*Exercise details*. Beginning with the first line below, please restate each line exactly, down to and including the line containing "When Mo₂SSe₂Te in".

[Records to process Boundary: Start]

We ran DFT (PBEsol) on LaMnSi2 in Cmcm (-1% biaxial strain in the (010) plane) and found that its longest Mn–X distance (X = first-shell neighbor) is 2.371 Å and its perpendicular strain ε⊥ along the (010) normal is 0.817 %.
We ran DFT (PBE) on Sr2RuNbO6 in I4/m and found that its net spin moment is 0.10 μB per atom.
Measurements on Ni0.5Pt0.5 (alloy, Fm-3m) find an ordered moment of 0.28 μB (for Ni, magnetic diffuse neutron scattering). When L10 PtNi in P4/mmm, tetragonal is calculated with DFT (PBEsol), the DOS within ~0.2 eV of EF is 1.535 states/eV per atom, the average band velocity magnitude at EF is 3.166 10⁵ m/s, the spin polarisation of the electronic states near the Fermi level is -59.56 % and the maximum spin magnetic moment on a single atom is 0.765 μ_B.
We ran DFT (PBEsol) on TiSi3O8 in C2 (at 9 GPa) and found that its cell length a is 6.596 Å, its length of lattice vector b is 6.458 Å, its unit cell dimension c is 6.298 Å, its density ρ is 3.220 g/cc and its mean nearest-neighbour (NN) spacing is 1.635 Å.
When Mo₂SSe₂Te in P2₁/m, monoclinic is calculated with PBE+D3(BJ), the electron band mass is 0.61 m0.
When TiNa2O3 (phase not stated) is measured, the density is 3.19 g/cm³. We ran DFT (PBEsol) on TiNa₂O₃ in C2/c, monoclinic and found that its cell length a is 5.301 Å, its length of lattice vector b is 9.185 Å, its unit cell dimension c is 10.90 Å, its density ρ is 3.601 g/cc, its mean nearest-neighbour (NN) spacing is 2.070 Å and its angle between the a and c axes of the conventional cell is 99.67 degrees.
We ran DFT (PBEsol) on Ni₂RuTiSi₈ in Cmmm, orthorhombic (at 4 GPa) and found that its V/N is 13.7 Å3/atom.
We ran PET-MAD-S 1.6 (machine-learned potential) on GeHf₂N₄ in I4̄2d, tetragonal and found that its V/N is 12.6 Å3/atom.
We ran DFT (PBEsol) on TaPt2Se4Te2 in C2/m and found that its DOS within ~0.2 eV of EF is 0.686 states/eV per atom.
We ran DFT (PBE) on VTaAl₂O₈ in P2, monoclinic (remark: doubtful) and found that its mh* (harmonic average over directions) is 1.310 m0.
When Ga₄In₂P₅As in Cm, monoclinic is calculated with DFT (PBEsol), the minimum first-shell distance around Ga is 2.319 Å and the longest Ga–X distance (X = first-shell neighbor) is 2.416 Å.
In experiments on PtSi (Pnma), a = 5.61, b = 3.6, c = 5.95 Å (powder, X-ray diffraction, on the paper's own axes) and the density is 12.394 g/cm³ (MnP type, X-ray density). We ran DFT (PBE) on orthorhombic PtSi in Pnma and found that its cell length a is 5.657 Å, its length of lattice vector b is 3.635 Å, its unit cell dimension c is 5.978 Å, its density ρ is 12.06 g/cc, its mean nearest-neighbour (NN) spacing is 2.437 Å and its minimum first-shell distance around Si is 2.437 Å.
We ran DFT (PBE) on CoScLiH₅ in P4/nmm, tetragonal and found that its cell length a is 4.512 Å, its unit cell dimension c is 6.580 Å, its density ρ is 2.873 g/cc, its mean nearest-neighbour (NN) spacing is 1.723 Å, its minimum first-shell distance around Co is 1.552 Å and its longest Co–X distance (X = first-shell neighbor) is 1.579 Å.
We ran DFT (PBE) on VMnO₄ in Cmmm, orthorhombic (+2% biaxial strain in the (001) plane) and found that its maximum spin magnetic moment on a single atom is 2.855 μ_B and its ⟨σ∥⟩ (tension positive) is 6.537 GPa.
We ran r2SCAN+D3(BJ) on V₂W₂S₅Te₃ in Cm, monoclinic (+1.2% biaxial strain in the (100) plane) and found that its longest Te–X distance (X = first-shell neighbor) is 2.745 Å and its perpendicular strain ε⊥ along the (100) normal is -0.635 %.
When AlAgCoTi in P4mm, tetragonal (-3.6% biaxial strain in the (001) plane, other dimensions held) is calculated with MACE-MPA-0 (machine-learned potential), the total energy per atom referenced to zero strain is 35.41 meV atom⁻¹ and the ⟨σ∥⟩ (tension positive) is -11.96 GPa.
When AlGa₂Sb₂As in P3m1, trigonal is calculated with PET-OMat-S (machine-learned potential), the formation energy is -0.21 eV atom⁻¹.
We ran r2SCAN meta-GGA on ZrHf₃O₈ in Amm2, orthorhombic and found that its longest Hf–X distance (X = first-shell neighbor) is 2.055 Å.
When Cd₄Se₃Te in P3m1, trigonal (+3% uniaxial strain along [0001]) is calculated with bond-order (force field) (remark: without LO-TO splitting), the highest phonon wavenumber at q = 0 (without LO–TO splitting) is 217 cm⁻¹.
Experiment gives NaK3S2O8 (P-3m1) a volume of 14.59 Å³/atom (diffraction). We ran optB88-vdW on aphthitalite (NaK₃S₂O₈) and found that its V/N is 14.4 Å3/atom.
We ran DFT-LDA on Pb₃GeSe₄ in P4/mmm, tetragonal and found that its V/N is 25.7 Å3/atom.
We ran MACE-MPA-0 (machine-learned potential) on C14 HfAl2 in P63/mmc (+1% biaxial strain in the (0001) plane) and found that its V/N is 17.6 Å3/atom.
We ran DFT (PBE) on Si₄GeSn₃ in R3m, rhombohedral (remark: doubtful: it includes the strain energy of another functional's geometry) and found that its formation energy is 0.19 eV atom⁻¹.
When BiSbSe₂Te in R3m, rhombohedral is calculated with optB88-vdW (remark: doubtful: the gap is so narrow that the bands may be inverted), the electron band mass is 0.23 m0.
We ran DFT (PBE) on CuAl in R3̄m, rhombohedral and found that its DOS within ~0.2 eV of EF is 0.324 states/eV per atom, its average band velocity magnitude at EF is 9.232 10⁵ m/s, its free-carrier plasma energy averaged over all directions is 8.306 eV, its ωp (basal plane) is 8.656 eV, its bare c-axis plasma frequency ωp,c is 7.558 eV and its mean ρ0 × λ over crystal directions is 7.531 10⁻¹⁶ Ω m².
When clinocervantite (SbO₂) (+1.6% uniaxial strain along [001], other dimensions held) is calculated with DFT (PBEsol), the mean nearest-neighbour (NN) spacing is 2.011 Å, the minimum first-shell distance around Sb is 1.996 Å and the longest Sb–X distance (X = first-shell neighbor) is 2.231 Å.
We ran DFT (PBEsol) on Sc3Ga2N5 in Immm and found that its density ρ is 5.460 g/cc, its mean nearest-neighbour (NN) spacing is 2.148 Å, its cell length a is 3.094 Å, its length of lattice vector b is 4.442 Å, its unit cell dimension c is 15.24 Å and its mean Ga-site bond distance (CN = 6) is 2.155 Å.
Measurements on unstrained SiC (27-layer polytype, R3m) find a volume of 10.34 Å³/atom (diffraction). We ran r2SCAN meta-GGA on 27R-SiC (+1% biaxial strain in the (0001) plane) and found that its V/N is 10.5 Å3/atom.
We ran optB86b-vdW on HfZrSi4 in F222 and found that its formation energy is -0.55 eV atom⁻¹.
We ran rev-vdW-DF2 on Ge₂SSe in Pmn2₁, orthorhombic and found that its cell length a is 3.787 Å, its length of lattice vector b is 10.77 Å, its unit cell dimension c is 4.352 Å, its density ρ is 4.796 g/cc and its mean nearest-neighbour (NN) spacing is 2.515 Å.
Experimentally, Al (Fm-3m) has a volume of 16.41 Å³/atom (diffraction). When hcp Al in P6₃/mmc, hexagonal is calculated with optB88-vdW, the V/N is 16.9 Å3/atom.
When Al₂LuLaO₆ in P3̄m1, trigonal is calculated with DFT (PBEsol), the electron band mass is 0.38 m0.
{"formula": "monoclinic Pb2Mg2S3Se", "sg": "Pm, monoclinic", "case": "neutral interstitial Cu (Cu_i), 32-atom host supercell, chemical potentials taken from the elemental phases", "xc": "DFT (PBEsol)", "formation energy [eV]": 1.66}
{"formula": "orthorhombic AlGaNAs", "sg": "P2221, orthorhombic", "case": "neutral Al vacancy (VAl), 32-atom host supercell, chemical potentials taken from the elemental phases", "xc": "DFT (r2SCAN)", "formation energy [eV]": 2.63}
{"formula": "trigonal Sn2CoTa6", "sg": "P31m, trigonal", "case": "neutral interstitial H (H_i), 27-atom host supercell, chemical potentials taken from the elemental phases", "xc": "DFT (PBEsol)", "formation energy [eV]": -0.21}
{"formula": "trigonal Ru3Mn8Nb", "sg": "P3m1, trigonal", "case": "neutral Ru vacancy (VRu) (next to 12 Mn, 3 Nb and 1 Ru), 36-atom host supercell, chemical potentials taken from the elemental phases", "xc": "DFT (r2SCAN)", "formation energy [eV]": 3.62}
{"formula": "tetragonal BiInMg14", "sg": "P4/mmm, tetragonal", "case": "neutral Mg self-interstitial (Mg_i), 32-atom host supercell, chemical potentials taken from the elemental phases", "xc": "DFT (LDA)", "remark": "doubtful: it includes the strain energy of another functional's geometry", "formation energy [eV]": 1.73}
{"formula": "TiPtSe3Te", "sg": "P3m1", "case": "neutral H interstitial, 24-atom cell, from the pure elements", "xc": "r2SCAN+D3(BJ)", "formation energy [eV]": 0.84}
{"formula": "orthorhombic strontium pyroantimonate (Sr2Sb2O7)", "sg": "Imma, orthorhombic", "case": "neutral O vacancy (VO) (site 1 of 3), 44-atom host supercell, chemical potentials taken from the elemental phases", "xc": "r2SCAN+D4", "formation energy [eV]": 4.44}
{"formula": "tetragonal PtIr9W2", "sg": "P4/mmm, tetragonal", "case": "neutral Ir vacancy (VIr) (site 1 of 4), 48-atom host supercell, chemical potentials taken from the elemental phases", "xc": "hybrid DFT (HSE06)", "remark": "doubtful: it includes the strain energy of another functional's geometry", "formation energy [eV]": 2.51}
{"formula": "trigonal Nb4TaZrN6", "sg": "P3m1, trigonal", "case": "neutral antisite Ta on the Zr sublattice (TaZr), 48-atom host supercell, chemical potentials taken from the elemental phases", "xc": "DFT (r2SCAN)", "formation energy [eV]": 1.24}
{"formula": "tetragonal Ni12Y", "sg": "I4/mmm, tetragonal", "case": "neutral interstitial H (H_i), 26-atom host supercell, chemical potentials taken from the elemental phases", "xc": "SevenNet-l3i5 (machine-learned potential)", "formation energy [eV]": -0.27}
{"formula": "monoclinic TlNaK2I4", "sg": "P2/m, monoclinic", "case": "neutral interstitial O (O_i), 32-atom host supercell, chemical potentials taken from the elemental phases", "xc": "optB88-vdW", "remark": "doubtful: it includes the strain energy of another functional's geometry", "formation energy [eV]": 0.08}
{"formula": "orthorhombic Ba3SiO", "sg": "Imma, orthorhombic", "case": "neutral Si vacancy (VSi), 30-atom host supercell, chemical potentials taken from the elemental phases", "xc": "r2SCAN+rVV10", "formation energy [eV]": 2.42}
{"formula": "monoclinic Zn4CdS5", "sg": "Cm, monoclinic", "case": "neutral interstitial H (H_i), 30-atom host supercell, chemical potentials taken from the elemental phases", "xc": "DFT (r2SCAN)", "formation energy [eV]": 2.52}
{"formula": "monoclinic Au5Pd5Mg2", "sg": "C2/m, monoclinic", "case": "neutral Mg vacancy (VMg), 36-atom host supercell, chemical potentials taken from the elemental phases", "xc": "MACE-MPA-0 (machine-learned potential)", "formation energy [eV]": 2.71}
{"formula": "tetragonal Ru2La2GeSi", "sg": "P4mm, tetragonal", "case": "neutral Ru vacancy (VRu), 24-atom host supercell, chemical potentials taken from the elemental phases", "xc": "DFT (PBEsol)", "formation energy [eV]": 1.90}
{"formula": "monoclinic TiNb3Hf3C7", "sg": "Cm, monoclinic", "case": "neutral C vacancy (VC) (site 2 of 7), 42-atom host supercell, chemical potentials taken from the elemental phases", "xc": "SevenNet-l3i5 (machine-learned potential)", "formation energy [eV]": 0.14}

Simulation summary

Task: estimate the r2SCAN result for corundum-type vanadium sesquioxide (R$\bar{3}$c).
Answer: weighted surface energy of the Wulff shape 1.48 J m⁻², largest {hkl} Wulff area fraction 40 %, Wulff shape flatness 1, particle elongation (Gibbs–Wulff construction) 1.02, equilibrium morphology sphericity 0.95 and formation energy at a particle size of 5 nm -2.537 eV atom⁻¹

Task: estimate the r2SCAN result for Na2Ba3Bi2Zn2Zr2O7 (I4/mmm).
Answer: weighted surface energy of the Wulff shape 0.53 J m⁻², largest {hkl} Wulff area fraction 47 %, Wulff shape flatness 1.84, particle elongation (Gibbs–Wulff construction) 1, equilibrium morphology sphericity 0.84 and formation energy at a particle size of 5 nm -2.286 eV atom⁻¹

Task: estimate the r2SCAN result for pure-silica chabazite (SiO$_{2}$).
Answer: weighted surface energy of the Wulff shape 0.91 J m⁻², largest {hkl} Wulff area fraction 41 %, Wulff shape flatness 1.44, particle elongation (Gibbs–Wulff construction) 1, equilibrium morphology sphericity 0.90 and formation energy at a particle size of 5 nm -2.833 eV atom⁻¹
Experimentally, SiO2 (amorphous, fused silica) has a mean surface energy of 0.3 J/m² (approximate, solid-vapour).

Task: estimate the r2SCAN result for Hf$_{2}$Te (C2/m).
Answer: weighted surface energy of the Wulff shape 0.52 J m⁻², largest {hkl} Wulff area fraction 50 %, Wulff shape flatness 2.86, particle elongation (Gibbs–Wulff construction) 1.44, equilibrium morphology sphericity 0.67 and formation energy at a particle size of 5 nm -0.402 eV atom⁻¹

Task: estimate the r2SCAN+rVV10 result for cadmium sulfide (CdS) (C2/m).
Answer: weighted surface energy of the Wulff shape 0.46 J m⁻², largest {hkl} Wulff area fraction 30 %, Wulff shape flatness 1.11, particle elongation (Gibbs–Wulff construction) 1.16, equilibrium morphology sphericity 0.90 and formation energy at a particle size of 5 nm -0.634 eV atom⁻¹

Q: What does r2SCAN+rVV10 give for AlRbSe$_{2}$ (C2/c)?
A: The weighted surface energy of the Wulff shape is 0.26 J m⁻², the largest {hkl} Wulff area fraction is 43 %, the Wulff shape flatness is 1.09, the particle elongation (Gibbs–Wulff construction) is 3.04, the equilibrium morphology sphericity is 0.79 and the formation energy at a particle size of 5 nm is -1.261 eV atom⁻¹.

Task: estimate the r2SCAN result for Cu$_{2}$BaO$_{4}$ (P4/mnc).
Answer: weighted surface energy of the Wulff shape 0.53 J m⁻², largest {hkl} Wulff area fraction 84 %, Wulff shape flatness 1, particle elongation (Gibbs–Wulff construction) 3.24, equilibrium morphology sphericity 0.74 and formation energy at a particle size of 5 nm -1.304 eV atom⁻¹

Task: estimate the r2SCAN result for HfTl$_{2}$O$_{3}$ (P2$_{1}$/m).
Answer: weighted surface energy of the Wulff shape 0.25 J m⁻², largest {hkl} Wulff area fraction 39 %, Wulff shape flatness 1.04, particle elongation (Gibbs–Wulff construction) 2.5, equilibrium morphology sphericity 0.78 and formation energy at a particle size of 5 nm -2.120 eV atom⁻¹

Task: estimate the r2SCAN result for Ir$_{10}$Sc$_{2}$NaCsGe$_{4}$ (P4/mmm).
Answer: weighted surface energy of the Wulff shape 0.72 J m⁻², largest {hkl} Wulff area fraction 69 %, Wulff shape flatness 4.32, particle elongation (Gibbs–Wulff construction) 1, equilibrium morphology sphericity 0.66 and formation energy at a particle size of 5 nm -0.273 eV atom⁻¹

Task: estimate the r2SCAN result for yttrium carbodiimide (Y$_{2}$(CN$_{2}$)$_{3}$) (R$\bar{3}$c).
Answer: weighted surface energy of the Wulff shape 0.56 J m⁻², largest {hkl} Wulff area fraction 93 %, Wulff shape flatness 1, particle elongation (Gibbs–Wulff construction) 1.72, equilibrium morphology sphericity 0.79 and formation energy at a particle size of 5 nm -0.842 eV atom⁻¹

Task: estimate the r2SCAN+rVV10 result for K3Rh9In3Sn8 (P-6m2).
Answer: weighted surface energy of the Wulff shape 0.36 J m⁻², largest {hkl} Wulff area fraction 77 %, Wulff shape flatness 6.1, particle elongation (Gibbs–Wulff construction) 1, equilibrium morphology sphericity 0.56 and formation energy at a particle size of 5 nm -0.290 eV atom⁻¹

Q: What does PBEsol give for Ti$_{19}$Ge$_{4}$N$_{16}$ (R$\bar{3}$m)?
A: The weighted surface energy of the Wulff shape is 1.71 J m⁻², the largest {hkl} Wulff area fraction is 43 %, the Wulff shape flatness is 1.98, the particle elongation (Gibbs–Wulff construction) is 1, the equilibrium morphology sphericity is 0.85 and the formation energy at a particle size of 5 nm is -1.527 eV atom⁻¹.

Q: What does r2SCAN give for LuLaTeO$_{6}$ (P2$_{1}$2$_{1}$2$_{1}$)?
A: The weighted surface energy of the Wulff shape is 1.13 J m⁻², the largest {hkl} Wulff area fraction is 41 %, the Wulff shape flatness is 1, the particle elongation (Gibbs–Wulff construction) is 1.04, the equilibrium morphology sphericity is 0.94 and the formation energy at a particle size of 5 nm is -2.628 eV atom⁻¹.

Task: estimate the r2SCAN result for HfGdKO$_{4}$ (P$\bar{4}$2$_{1}$m).
Answer: weighted surface energy of the Wulff shape 0.60 J m⁻², largest {hkl} Wulff area fraction 63 %, Wulff shape flatness 3.47, particle elongation (Gibbs–Wulff construction) 1, equilibrium morphology sphericity 0.71 and formation energy at a particle size of 5 nm -3.242 eV atom⁻¹

Q: What does r2SCAN give for Ru$_{2}$BaP$_{2}$ (I4/mmm) (face: (0 0 1))?
A: The weighted surface energy of the Wulff shape is 1.22 J m⁻², the largest {hkl} Wulff area fraction is 32 %, the Wulff shape flatness is 1.84, the particle elongation (Gibbs–Wulff construction) is 1, the equilibrium morphology sphericity is 0.89 and the formation energy at a particle size of 5 nm is -0.878 eV atom⁻¹.

Task: estimate the r2SCAN result for Ti$_{2}$Gd$_{2}$O$_{5}$Se$_{2}$ (I4/mmm).
Answer: weighted surface energy of the Wulff shape 0.31 J m⁻², largest {hkl} Wulff area fraction 79 %, Wulff shape flatness 6.72, particle elongation (Gibbs–Wulff construction) 1, equilibrium morphology sphericity 0.54 and formation energy at a particle size of 5 nm -3.010 eV atom⁻¹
Simulation summary

| compound | space group | system | method | remark | result |
|---|---|---|---|---|---|
| Ti2Mo8Ge3Si3 | P1 | neutral Ge vacancy (next to 2 Ge and 8 Mo), 32-atom cell | DFT-PBEsol | doubtful: it relaxed to a cell whose proportions differ from the given one's by over 8% | DOS within ~0.4 eV of E_F 0.577 states/eV per atom |
| cubic Mg2NSr6 | Fm-3m | neutral Sr vacancy defect (Vac_Sr), 36-atom supercell | OFR2 | - | DOS within ~0.4 eV of E_F 0.944 states/eV per atom |
| triclinic Mo3NbSe6Te2 | P1 | substitutional Sb impurity at the Se site (Sb_Se) (site 1 of 6), 1 of 12 replaced | r2SCAN+D3(BJ)-ATM | doubtful: the average over energy may be far from the value at the Fermi level itself, and can even change the other way | DOS within ~0.4 eV of E_F 0.426 states/eV per atom |
| rhombohedral CoCuO3 | R-3 | substitutional Fe impurity at the Co site (Fe_Co), 1 of 8 replaced | r2SCAN+rVV10 | - | DOS within ~0.4 eV of E_F 0.366 states/eV per atom; spin polarisation in the vicinity of the Fermi level -64.79 %; largest atomic spin magnetic moment 1.899 μB |
| monoclinic TeZr2 | C2/m | - | r2SCAN+SOC | - | DOS within ~0.4 eV of E_F 0.736 states/eV per atom |
| tetragonal AlPb2Ti5 | I4/mcm | - | DFT (LDA) | - | DOS within ~0.4 eV of E_F 1.196 states/eV per atom |
| rhombohedral KO3Ru | R-3m | substitutional Ir impurity at the Ru site (Ir_Ru), 1 of 8 replaced | r2SCAN-L | - | DOS within ~0.4 eV of E_F 0.369 states/eV per atom |
| rhombohedral Hf2PSe | R3m | substitutional As impurity at the P site (As_P), x_As = 14.3% | DFT (LDA) | - | DOS within ~0.4 eV of E_F 0.555 states/eV per atom |
| tetragonal N2VZr | I41/amd | substitutional Co impurity at the vanadium site (Co_V), 1 of 8 replaced | vdW-DF | not the ground state | DOS within ~0.4 eV of E_F 0.591 states/eV per atom; spin polarisation in the vicinity of the Fermi level 44.76 %; total spin magnetic moment of the cell 14.32 μB; largest atomic spin magnetic moment 2.033 μB |
| Zn2Al3 | P-3m1 | neutral B interstitial, 35-atom cell | DFT-r2SCAN | - | DOS within ~0.4 eV of E_F 0.306 states/eV per atom |
| tetragonal CrHf2Rh | P4/mmm | neutral Hf vacancy defect (Vac_Hf), 32-atom supercell | DFT-PBEsol | - | DOS within ~0.4 eV of E_F 0.788 states/eV per atom; spin polarisation in the vicinity of the Fermi level -41.95 %; total spin magnetic moment of the cell 10.58 μB; largest atomic spin magnetic moment 1.569 μB |
| tetragonal B4Y | P4/mbm | substitutional S impurity at the B site (S_B) (site 2 of 3), x_S = 3.12% | DFT-PBEsol | - | DOS within ~0.4 eV of E_F 0.136 states/eV per atom |
| tetragonal Al3Ga4Sr2Zn | P-4m2 | - | DFT-PBEsol | - | DOS within ~0.4 eV of E_F 0.251 states/eV per atom |
| AgBi2F8 | C2/m | neutral Bi vacancy, 33-atom cell | BEEF-vdW | doubtful: the average over energy may be far from the value at the Fermi level itself, and can even change the other way | DOS within ~0.4 eV of E_F 0.213 states/eV per atom |
| monoclinic CNTa4 | C2/m | - | DFT-PBEsol | - | DOS within ~0.4 eV of E_F 0.365 states/eV per atom |
| hexagonal SnTi2 | P63/mmc | substitutional W impurity at the Ti site (W_Ti) (11-fold site), 1 of 24 replaced | MS2 | - | DOS within ~0.4 eV of E_F 0.918 states/eV per atom |
| tetragonal PdSb3Zr2 | P-4m2 | substitutional Ti impurity at the Zr site (Ti_Zr), x_Ti = 25% | TM | - | DOS within ~0.4 eV of E_F 0.581 states/eV per atom |
| Ge7Si5C4 | P1 | - | DFT (LDA) | - | DOS within ~0.4 eV of E_F 0.152 states/eV per atom |
| tetragonal GaPd14V | P4/mmm | - | vdW-DF-cx | - | DOS within ~0.4 eV of E_F 1.137 states/eV per atom |
| trigonal Pb2SSc6 | P-3m1 | - | DFT-PBEsol | - | DOS within ~0.4 eV of E_F 1.141 states/eV per atom |
| rhombohedral Ag6Cu | R-3 | neutral Cu-on-Ag antisite defect (Cu_Ag), 28-atom supercell | DFT-PBEsol | - | DOS within ~0.4 eV of E_F 0.274 states/eV per atom |
| rhombohedral GeMn3Ta2 | R-3m | neutral Mn vacancy defect (Vac_Mn), 24-atom supercell | DFT-r2SCAN | - | DOS within ~0.4 eV of E_F 0.777 states/eV per atom; spin polarisation in the vicinity of the Fermi level 2.97 %; total spin magnetic moment of the cell 17.46 μB; largest atomic spin magnetic moment 2.469 μB |
| Pd2In3 | P-3m1 | Y substituting for In (11-fold site), 1 in 18 | DFT-PBEsol | - | DOS within ~0.4 eV of E_F 0.306 states/eV per atom |
| hexagonal Ag3Ga2Sr | P6/mmm | - | HISS | - | DOS within ~0.4 eV of E_F 0.371 states/eV per atom |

[Records to process Boundary: End]

*Response area*.
We ran DFT (PBEsol) on LaMnSi2 in Cmcm (-1% biaxial strain in the (010) plane) and found that its longest Mn–X distance (X = first-shell neighbor) is 2.371 Å and its perpendicular strain ε⊥ along the (010) normal is 0.817 %.
We ran DFT (PBE) on Sr2RuNbO6 in I4/m and found that its net spin moment is 0.10 μB per atom.
Measurements on Ni0.5Pt0.5 (alloy, Fm-3m) find an ordered moment of 0.28 μB (for Ni, magnetic diffuse neutron scattering). When L10 PtNi in P4/mmm, tetragonal is calculated with DFT (PBEsol), the DOS within ~0.2 eV of EF is 1.535 states/eV per atom, the average band velocity magnitude at EF is 3.166 10⁵ m/s, the spin polarisation of the electronic states near the Fermi level is -59.56 % and the maximum spin magnetic moment on a single atom is 0.765 μ_B.
We ran DFT (PBEsol) on TiSi3O8 in C2 (at 9 GPa) and found that its cell length a is 6.596 Å, its length of lattice vector b is 6.458 Å, its unit cell dimension c is 6.298 Å, its density ρ is 3.220 g/cc and its mean nearest-neighbour (NN) spacing is 1.635 Å.
When Mo₂SSe₂Te in P2₁/m, monoclinic is calculated with PBE+D3(BJ), the electron band mass is 0.61 m0.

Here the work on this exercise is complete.